In the 2005 “Access Hollywood” recording, made during a conversation with more than a half-dozen people on a bus, Trump, then 59 and recently wed, talks about trying to get a married woman to have sex with him, and failing. More damning statements follow when Trump brags about the sexual assaults he gets away with because of his power and fame.
“You know, I’m automatically attracted to beautiful — I just start kissing them,” Trump says. “It’s like a magnet. Just kiss. I don’t even wait. And when you’re a star, they let you do it. You can do anything.” When TV host Billy Bush replies, “Whatever you want,” Trump says, “Grab ’em by the [genitals]. You can do anything.”
It’s that arrogant display of conquest, of objectifying women, that has former GOP presidential nominee and Arizona Sen. John McCain and other prominent Republicans saying they can no longer support Trump.
Other GOP leaders are saying Trump should leave the ticket in favor of Mike Pence, the vice presidential candidate and Indiana governor. A few say the party should concede the White House and concentrate on retaining majorities in Congress, a tough chore if conservative voters disgusted by Trump stay home on Nov. 8.

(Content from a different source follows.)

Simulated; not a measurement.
{"material": "amorphous Zr₄₃Ti₃₈Nb₁₉ oxide", "nominal_atomic_percent": {"Nb": 6.14, "O": 67.69, "Ti": 12.28, "Zr": 13.89}, "how_its_cells_were_made": "The learned potential PET-MAD-S 1.6 cooled 6 melts of about 99 atoms (starting temperature 3400 to 3900 K) at 76 to 86 K/ps, with its pressure corrected to DFT's, to 45% of their starting temperature, and then to 300 K in a few ps. VASP, in r²SCAN+rVV10 without spin, then relaxed each glass's atoms and volume at 0 K. Springs kept the hot anions from pairing. So fast a quench leaves more disorder than a real glass has, and the composition may really crystallise or unmix.", "cell": "Number 1 of 6. One cell's values scatter about the glass's.", "atoms_in_the_cell": {"Nb": 6, "O": 67, "Ti": 12, "Zr": 14}, "structure": {"method": "A learned potential's quench, last relaxed in r²SCAN+rVV10 by our DFT code.", "cubic_cell_side_angstrom": 10.638, "positions_angstrom": {"Nb": [[2.12, 0.19, 2.92], [0.8, 3.31, 3.19], [2.97, 5.65, 6.01], [4.05, 10.36, 8.69], [6.9, 7.8, 7.84], [2.43, 4.41, 10.62]], "O": [[8.99, 0.62, 5.06], [1.97, 7.2, 4.99], [1.4, 4.73, 1.87], [2.44, 2.41, 2.92], [10.11, 6.8, 6.04], [0.49, 7.92, 8.41], [7.56, 6.69, 6.42], [10.26, 0.87, 7.64], [5.94, 4.03, 4.49], [0.6, 9.45, 6.04], [7.99, 8.88, 4.59], [6.08, 8.95, 6.51], [2.0, 6.23, 10.04], [6.88, 1.83, 6.1], [9.1, 10.18, 2.32], [0.24, 1.23, 3.21], [0.04, 5.08, 3.94], [1.83, 2.02, 6.92], [8.26, 1.96, 0.75], [0.23, 2.93, 5.07], [7.5, 10.26, 10.35], [5.99, 10.44, 4.54], [2.98, 8.83, 9.78], [5.52, 5.32, 2.49], [8.0, 5.88, 4.01], [2.89, 7.18, 7.37], [4.7, 6.61, 5.41], [3.7, 4.02, 1.2], [5.7, 8.11, 3.44], [3.16, 6.94, 2.38], [1.34, 4.99, 6.84], [0.69, 3.51, 10.25], [5.75, 2.75, 10.1], [8.48, 9.14, 7.53], [1.0, 9.5, 2.1], [9.72, 5.66, 9.8], [10.11, 7.69, 3.48], [2.23, 0.35, 8.98], [9.14, 3.01, 8.85], [2.64, 0.52, 1.14], [5.4, 2.36, 2.31], [10.1, 3.06, 1.88], [4.07, 5.01, 9.51], [7.82, 8.13, 1.66], [4.28, 2.17, 4.8], [4.16, 4.41, 6.77], [3.75, 10.11, 6.59], [5.85, 9.81, 1.52], [2.85, 2.93, 9.37], [4.42, 1.56, 7.81], [8.4, 4.03, 6.38], [10.14, 8.88, 10.53], [5.37, 8.78, 8.92], [5.2, 7.33, 0.39], [8.04, 2.93, 3.44], [7.67, 7.67, 9.57], [8.0, 4.79, 1.3], [3.41, 9.65, 3.58], [7.69, 0.86, 8.09], [7.23, 0.78, 2.7], [6.34, 3.83, 7.85], [2.1, 0.69, 4.86], [0.04, 0.7, 10.17], [0.36, 7.11, 1.27], [2.68, 4.77, 4.27], [4.84, 0.41, 10.12], [5.6, 6.42, 7.97]], "Ti": [[0.99, 7.86, 6.63], [3.36, 1.34, 6.14], [4.69, 3.29, 8.82], [7.78, 2.73, 7.59], [4.89, 7.0, 2.17], [9.75, 8.56, 1.82], [8.8, 7.31, 4.8], [7.05, 9.55, 2.96], [6.69, 8.63, 0.18], [0.2, 6.99, 9.98], [7.3, 4.63, 2.91], [9.03, 1.5, 2.45]], "Zr": [[4.57, 8.77, 5.06], [9.11, 10.38, 9.09], [6.3, 1.89, 4.2], [7.55, 10.47, 6.18], [4.12, 3.72, 3.14], [9.3, 3.83, 0.06], [6.28, 1.22, 0.76], [0.23, 0.85, 5.68], [1.49, 9.93, 0.04], [6.15, 5.15, 6.22], [3.93, 7.04, 9.19], [10.24, 4.69, 5.88], [1.27, 6.51, 3.04], [0.97, 2.0, 8.82]]}}, "density": {"method": "The volume that VASP's r²SCAN+rVV10 gave after the learned potential's quench.", "known_error": "It was 4% from the measured density (root mean square) in 45 oxide glasses and dense films.", "g_per_cm3": 4.8}, "thermal_conductivity": {"method": "Calculated by the harmonic theory of Allen and Feldman, in r²SCAN+rVV10 without spin, by our plane-wave PAW DFT code. That relaxed the cell's atoms again at its volume, to 0.003 eV/Å, and found its force constants by perturbation theory, at 500 eV and Γ. They were interpolated to 4×4×4 wavevectors, with the long-ranged forces of the Born charges. A mode's diffusivity sums its couplings to the others by the heat flux, and we gave that sum's delta function a Gaussian's standard deviation of 1.2 meV, which is four spacings of the lower half of the modes. The modes have Bose–Einstein statistics, and the structure is frozen at every temperature. Anharmonicity, the long free paths of sound waves, any electrons' heat and a film's interfaces are left out.", "known_error": "It usually reads low, and it failed its check on films. For about 55 bulk oxide glasses at room temperature, it gave a median 0.8 of the measured value, and 0.65 to 1.1 for eight in ten. About a quarter of those were measured as diffusivities, which we multiplied by our own heat capacities. For 19 oxide and nitride films the median was 0.8 too, but that range was 0.5 to 1.6, and it predicted the changes between one laboratory's films no better than assuming none. In–Zn and In–Ga–Zn oxides read 0.45 to 0.75, and no oxide of Hf or Zr could be checked. Other temperatures are nearly unchecked, and the cold values can be much lower still, as Si₃N₄'s was at 100 K.", "at_300_k_w_per_m_k": 1.1, "along_x_y_and_z_at_300_k_w_per_m_k": [1.07, 1.11, 1.12], "by_temperature_w_per_m_k": {"100 K": 0.504, "150 K": 0.731, "200 K": 0.896, "250 K": 1.01, "300 K": 1.1, "400 K": 1.2, "500 K": 1.26, "600 K": 1.3}}, "dielectric_response": {"method": "Perturbation theory in r²SCAN+rVV10 by our DFT code, on a shifted 2×2×2 mesh, with the ions' part from the harmonic modes at Γ. One soft mode can dominate that part in a cell.", "known_error": "These weren't themselves checked against measurements. In 356 oxide cells both constants were a median 2% above those of a method in VASP, whose static constant erred by about 25% against measured oxides. That one was 1.6 to 1.8 times too high for five of nine films with much La or Zr, and only 0.4 to 0.6 of the four highest measured constants, those of Nb₂O₅, SrTa₂O₆, LaLuO₃ and a bismuth borate.", "electronic_dielectric_constant": 5.09, "static_dielectric_constant": 27.7, "mean_born_charges_e": {"Nb": 5.95, "O": -2.61, "Ti": 5.12, "Zr": 5.54}}, "run_times": ["r²SCAN+rVV10 relaxation, perturbation theory with a field and Allen–Feldman sums in our DFT code (99 atoms): 512 s on 16 vCPUs (AMD EPYC)."]}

Pence, who has been Trump’s most dependable advocate, said of the video, “As a husband and father, I was offended by the words and actions described by Donald Trump in the 11-year-old video released yesterday. I do not condone his remarks and cannot defend them.”
That’s right. Trump’s comments cannot be condoned or defended.
His first attempt at amends was worthless. In a statement on Friday in which he showed no remorse, he attacked former President Bill Clinton, the husband of Democratic nominee Hillary Clinton. “I apologize if anyone was offended,” Trump said of what he called “locker-room banter.”
His second effort wasn’t much better. In a video released late Friday, he talked about how traveling for his campaign has changed him. He apologized, but then called the situation “nothing more than a distraction.” And he made a veiled threat that he would continue to attack the Clintons at Sunday night’s debate.
But that second statement, in which Trump also said, “Anyone who knows me knows these words don’t represent who I am,” was important, because the evidence suggests the opposite, and we’ve all known that for quite some time.
Whether he’s calling women “pigs” or “dogs,” attacking the physical appearance of an opponent’s wife or telling Esquire magazine, “You know, it doesn’t really matter what [the media] write as long as you’ve got a young and beautiful piece of ass,” Trump consistently degrades women.
So why is this different?
Because while Trump’s insults of Rosie O’Donnell or Megyn Kelly were shocking and inappropriate, these powerful women were not assaulted and could respond. When Trump degraded beauty queen Alicia Machado over her weight, some could rationalize that the two were in a business relationship based on her appearance. But here Trump bragged about women who could not or would not stop his advances because of his power in a way that, if it were proved and he were elected, should require him to alert the neighbors about a sexual predator moving in at 1600 Pennsylvania Ave.
That’s not to say there aren’t many reasons to be critical of Hillary Clinton. Revelations Friday from leaked emails about her paid speeches to bankers showed that. We have parsed her considerable flaws before. We will again. But we will not do so in this editorial in a way that falsely equivocates political missteps and poor decisions with sexual predation or a vile contempt of more than 50 percent of the populace.
Trump has one month to make the argument that he has the character to be president, starting with Sunday night’s debate. GOP leaders and candidates can support him, or not, and pay whatever price the electorate and their consciences levy for either move.
But his abominable behavior toward women cannot be defended, justified or dismissed as irrelevant.